India’s Minister of State with independent charge for power, coal and renewable energy, Shri Piyush Goyal, spoke to reporters on the side-lines of Indian Electrical and Electronics Manufacturers’ Association (IEEMA) event and said that the Ministry of Power is looking into finding a solution to enforce or penalize states that flout the ‘must run’ status as reported by the Press Trust of India (PTI).
Mercom has been reporting on this topic regularly with inputs from project developers and state agencies. Rajasthan and Tamil Nadu, the states with the largest solar and wind capacities respectively, have curtailed power from renewable energy sources sporadically in the past, citing low demand for power and the availability of cheaper power on the power exchange.
“India’s renewable energy target of 175 GW by 2022 is very aggressive,” said Raj Prabhu, CEO of Mercom Capital Group. “The government needs to remove hurdles like non-compliance of must run status of renewables by DISCOMs to have a chance to meet the installation goal.”
The MNRE had issued an advisory to the Central Electricity Regulatory Commission (CERC) in August for cutting back its use of power from solar projects. Since solar projects have a ‘must run’ status and do not have the benefit of a two-part tariff enjoyed by thermal projects, when these solar projects are asked to ‘back down’ they do not get paid for the loss of energy. The advisory asked the commission to enforce the ‘must run’ status and requested that projects be paid their full tariff in the rare cases they are asked to cut back.

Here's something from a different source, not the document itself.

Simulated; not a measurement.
{"material": "amorphous Si₁₁As₈Te₈₁", "family": "selector and phase-change alloys", "design": {"base": "Te", "second": "As", "second_percent": 8, "third": "Si", "third_percent": 11, "fourth": null, "fourth_percent": 0}, "nominal_atomic_percent": {"As": 8.0, "Si": 11.0, "Te": 81.0}, "method": "One cell of this glass, which learned potentials quenched from the melt and DFT then relaxed. One cell's values scatter about the glass's. The melts were cooled under a load, which was chosen to bring six trial glasses near their measured densities. So fast a quench leaves more disorder than a real glass has, and the composition may really crystallise or unmix. VASP then calculated the cells in r²SCAN+rVV10 at one k-point, without spin. A cell counts as relaxed if no force is over 0.15 eV/Å. A learned potential proposes how the ions follow a strain or a field, and directions in which it slides are pinned. That can leave one cell's modulus a fifth too high. The moduli are Voigt's averages, an upper bound. Neighbours are counted within 0.4 Å of the sum of their covalent radii but not across four-membered rings, and their means are over the atoms. The mean bond length averages each kind of bond's median. The formation energy is from the elements' crystals and molecules, whose runs had their own cutoff and k-meshes, with no correction. The electrons' responses are plain r²SCAN's. The spectrum is of independent electrons on a finer mesh, with the empty bands raised by HSE06's shift. Tauc's line is fitted where α is 100,000 to 400,000 per cm. The index is at 1550 nm, from that spectrum alone. The index leaves out the defects' absorption, below the Tauc gap or under 0.25 eV in r²SCAN. A nearly gapless cell's index can be a fifth from the others'.", "check_against_measurements": {"summary": "Against measurements on chalcogenide films and glasses, this method's mean error, and its root-mean-square error in a change, were: density 3% low and 4% (32 cases, and 1 with no value); Young's modulus 14% low and 20% (32 cases); index 7% high and 11% (18 cases); dielectric constant κ 4% high and 24% (8 cases, and 2 with no value); Tauc gap 22% low and 29% (27 cases). Over amorphous materials of all sorts, they were 1% high and 2% for 50 bond lengths, and 1% high and 13% for 53 coordination numbers. Between like materials the Tauc gap did no better than predicting no change. There were too few cases to judge dielectric constant κ. No formation energy or thermal conductivity was compared.", "properties": {"density": {"bar": "met", "least_change_taken_as_resolved": "10%"}, "Young's modulus": {"bar": "missed, with an error in a change of 20%, against a bar of 13% and 44% for predicting no change", "least_change_taken_as_resolved": "22%"}, "refractive index": {"bar": "missed, with an error in a change of 11%, against a bar of 3.5% and 22% for predicting no change", "least_change_taken_as_resolved": "13%"}, "mean bond length": {"bar": "missed, with an error in a change of 2.7% among films, against a bar of 2% and 22% for predicting no change", "least_change_taken_as_resolved": "4%"}, "mean coordination number": {"bar": "missed, with an error in a change of 13% (15% among films), against a bar of 10% and 69% for predicting no change", "least_change_taken_as_resolved": "17%"}}, "failed": {"Tauc gap, between like materials": "an error in a change of 29%, against a bar of 9% and 24% for predicting no change"}}, "atoms_in_the_cell": {"As": 8, "Si": 11, "Te": 81}, "density_g_per_cm3": 5.321, "youngs_modulus_gpa": 18.335, "mean_coordination": 2.4, "mean_bond_length_angstrom": 2.684, "formation_energy_ev_per_atom": 0.084, "refractive_index": 4.263, "tauc_gap_ev": 0.636, "bulk_modulus_gpa": 15.737, "shear_modulus_gpa": 7.02, "hse06_gap_between_levels_at_gamma_ev": 0.316, "failures": ["It gave no response to a field. Its gap in r²SCAN is under 0.25 eV, which is too narrow for a finite field."], "structure_from_the_learned_potential": {"cubic_cell_side_angstrom": 15.035, "positions_angstrom": {"As": [[5.353, 3.489, 1.454], [9.309, 6.086, 2.803], [3.581, 7.561, 10.277], [2.102, 4.545, 14.253], [7.219, 10.811, 3.649], [11.029, 4.468, 14.569], [0.279, 0.996, 8.12], [7.305, 6.986, 7.213]], "Si": [[1.963, 0.333, 12.81], [2.365, 1.774, 9.025], [3.477, 13.47, 10.116], [6.983, 6.519, 9.524], [9.936, 4.057, 3.92], [1.861, 6.761, 13.401], [5.602, 12.534, 3.758], [2.115, 5.253, 1.456], [13.029, 13.16, 4.898], [1.85, 12.677, 4.285], [7.036, 12.724, 0.447]], "Te": [[1.767, 0.916, 0.179], [1.67, 8.167, 4.326], [2.214, 2.477, 11.448], [11.377, 11.281, 5.482], [12.044, 4.672, 7.208], [8.606, 10.204, 9.763], [7.897, 13.777, 7.858], [14.375, 6.265, 7.607], [4.777, 5.709, 5.382], [13.478, 4.108, 13.201], [4.938, 0.896, 0.938], [5.736, 6.964, 2.945], [4.715, 4.391, 14.035], [11.353, 9.229, 14.164], [4.707, 11.354, 9.577], [11.422, 6.457, 1.273], [7.164, 12.53, 11.137], [9.594, 7.81, 8.269], [7.422, 8.646, 0.896], [12.238, 9.595, 9.06], [9.025, 5.109, 10.057], [10.507, 7.165, 12.407], [10.997, 14.586, 10.664], [3.557, 10.485, 13.326], [14.017, 0.963, 14.483], [3.166, 7.658, 1.911], [12.375, 3.677, 4.572], [8.835, 12.307, 2.177], [7.113, 10.965, 13.583], [12.877, 6.147, 11.374], [4.895, 5.249, 10.247], [11.019, 9.524, 3.066], [2.451, 0.065, 3.969], [14.679, 5.395, 1.662], [8.782, 4.112, 6.144], [12.072, 14.973, 6.381], [4.062, 14.028, 12.505], [0.105, 12.352, 6.047], [4.225, 0.179, 8.43], [8.038, 10.8, 6.183], [14.823, 6.087, 4.423], [14.911, 14.06, 12.3], [7.691, 6.67, 14.036], [10.185, 13.467, 14.279], [14.167, 10.147, 2.702], [0.786, 10.586, 13.655], [0.635, 2.947, 6.305], [12.632, 11.768, 1.035], [3.908, 11.822, 5.499], [2.044, 10.338, 8.649], [2.851, 3.969, 7.87], [6.365, 1.74, 10.62], [11.086, 0.768, 13.199], [1.008, 13.233, 9.748], [11.647, 2.428, 1.221], [6.264, 3.438, 5.081], [2.829, 7.769, 7.758], [14.103, 2.352, 10.058], [14.237, 9.936, 11.125], [8.8, 14.631, 5.403], [1.478, 11.554, 2.06], [8.175, 3.3, 12.066], [7.972, 1.493, 8.427], [13.18, 14.147, 2.575], [14.966, 1.194, 3.939], [12.054, 11.183, 12.285], [9.154, 2.045, 2.603], [5.872, 9.151, 6.813], [11.45, 1.96, 9.35], [3.012, 3.463, 2.857], [4.187, 7.751, 13.703], [1.215, 6.636, 10.989], [4.73, 12.274, 1.396], [13.52, 8.758, 6.756], [6.738, 8.567, 10.99], [12.022, 12.678, 8.088], [10.472, 7.464, 4.832], [7.382, 0.057, 14.687], [8.189, 4.381, 0.525], [0.259, 8.038, 14.893], [6.317, 14.934, 4.071]]}}, "structure_relaxed_by_dft": {"cubic_cell_side_angstrom": 15.196, "positions_angstrom": {"As": [[5.547, 3.512, 1.22], [9.512, 6.279, 2.942], [3.636, 7.471, 10.271], [2.151, 4.645, 14.431], [7.147, 10.901, 3.669], [11.003, 4.413, 14.878], [0.116, 0.354, 8.699], [7.296, 6.958, 7.043]], "Si": [[2.154, 0.456, 13.079], [2.205, 1.455, 9.146], [3.43, 13.53, 10.36], [6.982, 6.41, 9.39], [9.987, 4.237, 4.142], [1.955, 6.853, 13.541], [5.579, 12.706, 3.748], [2.288, 5.424, 1.464], [13.174, 13.539, 4.9], [1.862, 13.107, 4.292], [7.074, 12.795, 0.431]], "Te": [[2.304, 1.194, 0.281], [1.554, 8.506, 4.148], [2.273, 2.466, 11.482], [11.482, 11.639, 5.357], [12.059, 5.085, 7.329], [8.731, 9.967, 9.821], [7.704, 13.41, 7.784], [14.344, 6.674, 7.684], [5.006, 5.77, 5.849], [14.071, 4.307, 13.503], [5.114, 0.914, 0.843], [5.85, 7.15, 2.995], [4.755, 4.437, 14.029], [11.727, 8.821, 14.345], [4.658, 11.389, 9.829], [11.664, 6.306, 1.409], [7.086, 12.508, 11.33], [9.784, 7.795, 8.33], [7.407, 8.694, 1.168], [12.323, 9.977, 9.074], [9.084, 5.142, 10.1], [10.682, 6.955, 12.541], [10.788, 14.873, 10.445], [3.777, 10.477, 13.516], [14.382, 1.58, 14.899], [3.301, 7.868, 1.877], [12.429, 3.89, 4.777], [8.842, 12.281, 2.189], [7.157, 11.012, 13.708], [12.915, 5.785, 11.431], [4.865, 5.12, 10.002], [11.381, 9.798, 2.94], [2.675, 0.328, 4.329], [14.997, 5.454, 1.778], [8.855, 4.128, 6.426], [12.164, 0.162, 6.354], [4.134, 14.152, 12.713], [0.107, 12.729, 6.056], [4.088, 15.117, 8.505], [8.087, 10.722, 6.164], [15.157, 6.254, 4.466], [14.969, 14.744, 13.039], [7.748, 6.863, 14.263], [10.307, 13.682, 14.279], [14.426, 10.505, 2.565], [0.942, 10.586, 13.611], [15.036, 2.589, 6.672], [12.776, 12.247, 1.06], [3.824, 11.887, 5.373], [1.964, 10.466, 8.627], [2.3, 3.486, 7.605], [6.371, 1.72, 10.476], [11.396, 0.611, 13.027], [0.887, 13.37, 10.299], [11.48, 2.249, 1.224], [6.24, 3.296, 5.91], [2.81, 7.975, 7.81], [14.228, 2.181, 10.335], [14.453, 9.988, 11.098], [8.735, 14.572, 5.492], [1.463, 12.213, 1.984], [8.139, 3.213, 11.984], [8.086, 0.994, 8.409], [13.261, 14.531, 2.549], [0.318, 1.691, 4.06], [12.275, 10.925, 12.535], [9.215, 2.172, 2.9], [5.845, 9.189, 6.887], [11.611, 2.099, 9.376], [3.466, 3.77, 2.848], [4.342, 7.717, 13.824], [1.304, 6.616, 11.126], [4.71, 12.543, 1.359], [13.521, 9.169, 6.705], [6.759, 8.404, 10.96], [12.11, 12.956, 8.029], [10.874, 7.729, 4.754], [7.745, 15.06, 14.72], [8.429, 4.519, 0.443], [0.433, 8.246, 15.082], [6.349, 15.101, 4.171]]}}, "run_times": ["melt and quench on a learned NEP in LAMMPS, and an anneal on PET-MAD-S 1.6, 6 runs (100 atoms): 785 to 2,412 s each on 4 vCPUs (AMD EPYC).", "r²SCAN+rVV10 relaxation in VASP, 6 runs (100 atoms): 1,087 to 3,372 s each on 16 vCPUs (AMD EPYC).", "a step, with no result, 4 runs: 130 to 13,209 s each on 16 vCPUs (AMD EPYC).", "r²SCAN+rVV10 elastic constants in VASP, 6 runs (100 atoms): 1,066 to 2,605 s each on 16 vCPUs (AMD EPYC, Intel Xeon).", "HSE06 levels in VASP, 4 runs (100 atoms): 177 to 293 s each on 16 vCPUs (AMD EPYC, Intel Xeon).", "r²SCAN optical spectrum in VASP, 4 runs (100 atoms): 564 to 883 s each on 16 vCPUs (AMD EPYC, Intel Xeon)."]}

MNRE sources told Mercom that while the advisory was issued by MNRE, it was not being enforced by the regulatory commission. The MNRE official also said that in order for the renewable energy market to grow, long-term power purchase agreements (PPAs) along with strict regulatory compliance and enforcement is crucial. He added that the Electricity Act of 2003 talks about punishing non-compliance of renewable purchase obligation (RPO), the MNRE has to set down strict guidelines for its enforcement.